Link with generalization:

Sharpness analysis is quite intricate because sharpness is linked both to generalization and optimization. Generalization depends on the input-output function implemented by the trained neural network, while optimization depends on the loss landscape, and thus on the parameterization of the neural network.

In this paper, we focus on the link with optimization dynamics by choosing a setting (linear network, overdetermined linear regression) where we are able to disentangle both effects since all minimizers of the empirical risk implement the same function and thus have the same generalization error.

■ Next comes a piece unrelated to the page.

Calculated properties

When the orthorhombic Ti4GaN2 (001) surface (Cmcm) is calculated with r²SCAN, the surface energy is 2.21 J m-2.
When the orthorhombic CsZnAuSe2 (010) surface (Cmme) is calculated with r²SCAN, the surface energy is 0.21 J m-2.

In this context, sharpness allows to understand the optimization dynamics. For example, leveraging our Theorem 1, we can predict the largest learning rate for successful training. This is mentioned in the paper (in the comments after Theorem 1). To better illustrate this fact, we refer to Figure 1 in the additional PDF, which shows the distance to the optimal regressor as a function of the learning rate, for various depths. We see a transition occurring when the learning rate crosses a threshold which depends on depth. For a given depth, the value for the threshold (dashed line) is equal to 2/Smin2/S_{\min} where SminS_{\min} is given in Theorem 1. We note that this gives a quantitative answer to the observations of [1], which shows the existence of a maximal architecture-dependent learning rate beyond which training fails.

Although this is not our original motivation, we also note that a simple change to our setting allows to make appear the connection between sharpness and generalization. To this aim, we consider the underdetermined case, where the number of data nn is lower than the dimension dd (while keeping the rest of the setup identical to the paper). We refer to Figure 3b in the additional PDF, which shows in this case a correlation between generalization and sharpness. This suggests that the tools developed in the paper could be used in this case to understand the generalization performance of deep (linear) networks, and we leave this analysis for future work.

All in all, the connection with generalization is an important question, which we will clarify by adding this discussion to the paper.

[1] The large learning rate phase of deep learning: the catapult mechanism, Lewkowycz, Bahri, Dyer, Sohl-Dickstein, Gur-Ari, 2020.


Extension to more complex settings:

Extending our results to more complex settings is an important question raised by the reviewers, and we performed additional experiments that we will add to the paper. We consider two additional settings: non-linear MLP, and overdetermined regime for deep linear network (when the number of data nn is lower than the dimension dd). In both cases (see Figures 2 and 3a of the additional PDF), we qualitatively observe a similar connection between learning rate, initialization scale and sharpness as in Figure 1b of the paper. More precisely, we observe in all cases that the sharpness after training grows when increasing the scale of the initialization or when decreasing the learning rate. In the case of non-linear MLPs (Figure 2 of the additional PDF), we also see that for large initialization, the sharpness after training plateaus at 2/lr, as in the linear case. For small initialization, the sharpness after training is less that 2/lr, and is close to the bounds described in the paper in the linear case (dotted black lines).

最终决定

The paper proposes an implicit bias of gradient flow for deep linear networks and overdetermined univariate regression that the sharpness of the minimizer is bounded.

The reviewers discussed the paper in detail, most of the concerns (regarding link with generalization, extension to general settings, and tightness of the bounds, etc.) were resolved during the discussion period and thus the reviewers agreed upon positive ratings. Overall I recommend accept.